France‘s government is planning significant spending cuts and tax hikes in its 2025 budget, totaling 60 billion euros ($65.68 billion), in an effort to address its growing fiscal deficit. The new measures, announced by Prime Minister Michel Barnier’s administration, aim to reduce the deficit from the current 6.1 percent of GDP to 5 percent by next year. This is the first step towards meeting the European Union’s limit of 3 percent by 2029.
The country’s national debt is projected to reach nearly 115 percent of GDP in 2025, with interest payments becoming the largest budgetary item, surpassing defense and education expenditures. Finance Minister Antoine Armand emphasized the need for action, stating that France must regain control over its debt and deficits.
To achieve these goals, Barnier plans to implement a temporary surtax on big companies and individuals earning over a quarter of a million euros per year. Additionally, all taxpayers will be affected by plans to restore a levy on electricity consumption.
However, some analysts express doubt about France’s ability to meet its deficit target for next year. Goldman Sachs analysts believe that the proposed consolidation measures rely too heavily on tax increases and may fall short of achieving a deficit target of 5 percent by 2025. JPMorgan economist Raphael Brun-Alguerre predicts that economic growth will also fall short at only 0.7 percent instead of the government’s hoped-for rate of 1.1 percent.
This announcement comes at a politically sensitive time for France as President Emmanuel Macron’s party lost its majority in a snap parliamentary election held on June 9 after losing to right-wing populist National Rally (RN) in European elections.

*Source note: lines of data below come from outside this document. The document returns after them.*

Output of a DFT surrogate for known or invented materials

orthorhombic silver tetrathioarsenate (Ag$_3$AsS$_4$) (Pmn2$_1$), Ni$_\text{As}$
functional: ML-r2SCAN with HSE06 band edges
remark: further charges may be stable
(+/0) level relative to the valence band maximum: 0.49 eV

single-layer GaTe supported on PdTe$_2$
functional: ML-r2SCAN+rVV10
work of adhesion W$_{adh}$ for rigid separation: 0.26 J/m^2

Pbca PdSe2(001) on R3m InSe(0001)
functional: ML-r2SCAN+rVV10
remark: this method failed a lab check
interface separation energy: 0.29 J/m^2

SrIrO3 (Cmcm), Sr and Ir on each other's sites, charge: 0
functional: ML-r²SCAN
formation energy of a pair of neighbouring anti-site defects: 5.31 eV

orthorhombic Si$_2$CN$_4$(100) grown on antifluorite K$_2$S(111), coincidence cell 4
functional: ML-r2SCAN+rVV10 with HSE06 band edges
ΔE$_v$ (Si$_2$CN$_4$ relative to K$_2$S): -1.43 eV

a-Y2O3–SiO2–MgO (33.3 mol% Y2O3, 49.3 mol% SiO2, 17.3 mol% MgO)
functional: ML-r²SCAN
remark: a learned potential made the glass
low-frequency dielectric constant: 12.0

monoclinic Na$_2$SrMg(PS$_4$)$_2$ (C2/c), 300 K
functional: ML-r²SCAN
phonon thermal conductivity of the isotopically pure crystal: 0.67 W m⁻¹ K⁻¹

CaMgInSn (Pmmm)
functional: ML-r²SCAN
formation energy per atom: -0.40 eV atom⁻¹

triclinic copper(II) ultraphosphate (CuP$_4$O$_{11}$) (P$\bar{1}$), (101) surface, from the bulk band edges
functional: ML-r2SCAN+U
VBM depth below vacuum: 8.48 eV

trigonal La$_2$O$_3$(0001) with a tetragonal KrF$_2$(101) overlayer
functional: ML-r2SCAN+rVV10
remark: this method failed a lab check
interface separation energy: 1.11 J/m^2

orthorhombic DyNiGe (Pnma)
functional: ML-r²SCAN
bulk modulus B$_0$: 114 GPa

glassy Se$_{0.73}$Si$_{0.15}$As$_{0.12}$
functional: ML-r2SCAN+D3
remark: a learned potential made the glass
formation energy: -0.16 eV atom⁻¹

* Y2HgS4 (space group Fd-3m): ML-r2SCAN meta-GGA estimated band gap E$_g$ 0.69 eV
* Co$_3$Ca$_8$Si$_8$ (space group C2/m): ML-r2SCAN meta-GGA estimated band gap E$_g$ 0.00 eV
* Mn$_5$WTa$_4$ (space group P4/mmm): ML-r2SCAN meta-GGA estimated band gap E$_g$ 0.00 eV
* B$_2$CoTiO$_8$ (space group Cmmm): ML-r2SCAN+U estimated band gap E$_g$ 0.00 eV
* CoAgSe$_4$ (space group P2/m): ML-r2SCAN meta-GGA estimated band gap E$_g$ 0.00 eV
* RhSr (space group Cmcm): ML-r2SCAN meta-GGA estimated band gap E$_g$ 0.00 eV
* Cu$_2$Ba$_4$Sb$_5$ (space group C2/m): ML-r2SCAN meta-GGA estimated band gap E$_g$ 0.00 eV
* Al3In2N5 (space group P-3m1): ML-r2SCAN meta-GGA estimated band gap E$_g$ 0.66 eV
* TiNiGe$_2$O$_7$ (space group P1): ML-r2SCAN+U estimated band gap E$_g$ 3.15 eV
* ScNi$_5$Se$_5$ (space group C2/m): ML-r2SCAN meta-GGA estimated band gap E$_g$ 0.00 eV
* Zr2InGa2 (space group P4/mbm): ML-r2SCAN meta-GGA estimated band gap E$_g$ 0.00 eV
* AgCo$_3$ (space group P$\bar{6}$m2): ML-GGA-PBEsol estimated band gap E$_g$ 0.00 eV
* Cu2PdCl6 (space group R-3): ML-r2SCAN+rVV10 estimated band gap E$_g$ 0.45 eV
* W$_6$Ir$_8$O$_7$ (space group P4/mmm): ML-r2SCAN meta-GGA estimated band gap E$_g$ 0.00 eV
* Ag$_2$Pd$_3$Ti (space group Cmmm): ML-r2SCAN meta-GGA estimated band gap E$_g$ 0.00 eV
* Co$_2$Fe$_4$Sr$_2$TiGe$_6$ (space group I4/mmm): ML-r2SCAN meta-GGA estimated band gap E$_g$ 0.00 eV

Estimates, from a fitted model

# ML-estimated lattice parameter [Å]; ML-estimated shear modulus [GPa]; ML-estimated volume modulus [GPa]
I4₁32 Ce₃IrBr₃ is 12.63 16.9 38.5
P213 Ni0.9Co0.1Sb0.77As0.18Bi0.05S is 7.04 50 96
I4/mmm PrPt₂B₂ is 4.142 56 172
R-3 FeH₆C₅O₄ is 10.61 8.9 16.9
P4/nmm LaAg₀.₉Au₀.₁Sb₂ is 4.410 33.4 71
P6₃mc IrC is 3.014 122 286
P6₃/mmc K₃InSi₂O₇ is 6.58 36.8 76
P-3m1 BaCd₂Bi₂ is 4.906 16.9 36.8
P4/nmm BaMgGdF is 4.580 18.6 33.6
F-43m Nd₄.₁₆CoMg₀.₈₄ is 14.13 16.8 43.0
P4/mbm Te₃P₂ is 5.345 16.4 25.8
Fm-3m AsCuNiPt is 5.612 37.2 160
I4/m Rb₁.₅₆Ti₇.₆Ni₀.₄O₁₆ is 10.72 60 138
P-62m ErGaAu is 7.25 53 109
P6₃/mmc Ru₂CrSi is 5.257 142 257
R-3m NdNi₁₂B₆ is 9.04 98 199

Learned estimates of DFT results (not calculations)

Q: What does ML-HSE06 give for Pd₈I₃Br₂₁ in No. 15?
A: The high-frequency dielectric constant is 7.97.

Estimates, from a fitted model

For each compound: ML-estimated Debye temperature [K]; ML-estimated thermal conductivity k [W/(m K)]; ML-estimated formation energy [eV/atom]; ML-estimated rigidity modulus [GPa]; ML-estimated highest phonon frequency [cm⁻¹]
calcium ruthenium phosphide CaRu4P12: 584 7.5 -0.63 97 504
C15H10O1.3Sb0.7: 245 3.53 0.05 4.84 3340
V1.1Ru0.9 intermetallic: 427 14.9 -0.25 97 261
Cs3Sc2InSb2As2: 153 0.97 -0.81 12.3 276
Ce4MgIr intermetallic: 160 0.86 -0.40 18.8 228
BaCo1.8Pt0.2Al9 intermetallic: 453 45.4 -0.39 60 394
lanthanum platinum nitride LaPt2N2: 304 11.8 -0.64 78 639
LiPt2Rh intermetallic: 306 75 -0.32 83 325
AlZn2Au intermetallic: 254 56 -0.29 38.2 263
HoSrZr intermetallic: 171 7.9 0.02 16.7 159
PdSe0.5Te0.5: 203 12.5 -0.36 21.0 196
Ir0.9Te0.084Sb0.756Se: 291 6.1 -0.51 73 256
ErRhZn5: 324 34.1 -0.47 51 247
C0.1Nb0.9TaTiVZr: 242 11.7 -0.09 43.9 352
NbPb3: 125 6.6 0.04 21.3 145
LiRuPHO5: 459 3.50 -1.89 40.6 2222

At the ML-r2SCAN+rVV10 level, a PdPtBi₆(100) slab in C2/m, No. 12 shows a surface energy of 0.6 J/m2.

At the ML-r²SCAN level, an Y₃InN(221) slab in Pm3̄m, No. 221 shows a surface energy of 1.5 J/m2.

According to ML-r²SCAN, a Ba₂CaCu₂(110) slab in Pmmn, No. 59 has a surface energy of 0.4 J/m2.

According to ML-r²SCAN, a VTi₆Si(112) slab in Cmmm, No. 65 has a surface energy of 2.1 J/m2.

Output of a DFT surrogate for possibly hypothetical materials (not first-principles results).

compound  space group  case  functional  remark  result
SiTi2S  Cmcm  (113) face  ML-r²SCAN  -  work function 3.9 eV
Au(111)/TiB(210)  -  -  ML-r2SCAN+rVV10  this method failed a lab check  W_sep 3.1 J m⁻²
SrCaMn2Ge2  P4/mmm  -  ML-r²SCAN  without LO-TO splitting  top zone-centre optical mode 241 cm-1
interface of In0.5625Al0.1875Ga0.25As0.8125P0.1875 with GaAsSb (Sb fraction 0.9375) grown on In0.8125Ga0.1875P(001)  -  -  ML-HSE06 with spin–orbit coupling  this method failed a lab check  band offset CBM(GaAs0.0625Sb0.9375) − CBM(In0.5625Al0.1875Ga0.25As0.8125P0.1875) 0.5 eV
amorphous Si51Ge49 oxynitride with 15% N  -  -  ML-r2SCAN+rVV10  a learned potential made the glass  formation energy per atom (E_form) -2.1 eV/atom
Nb2V3Mo2  R-3m  (0001) face  ML-r²SCAN  -  γ_surf 2.8 J m⁻²
Mn4Bi6O12Te  I-43m  (211) face  ML-r2SCAN+U  -  γ_surf 0.5 J m⁻²
NiCu8Sn3  Cmcm  -  ML-r²SCAN  -  estimated bandgap 0.0 eV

The left-wing New Popular Front alliance (NFP) and La France Insoumise (France Unbowed) won the most seats but not a majority in June’s election while Macron’s centrist party came second and RN third.
Barnier may face opposition from these parties when trying to pass his budget bill or even face potential no-confidence motions against his government if he uses special constitutional powers bypassing parliament.
Opposition parties have criticized the proposed spending cuts for prioritizing big business over workers’ interests. The National Rally Party has also voiced concerns about immigration policies and social fraud savings being overlooked while burdening French citizens with increased taxes.
It remains uncertain whether these measures will successfully address France’s fiscal challenges or if they will face further political obstacles along their path.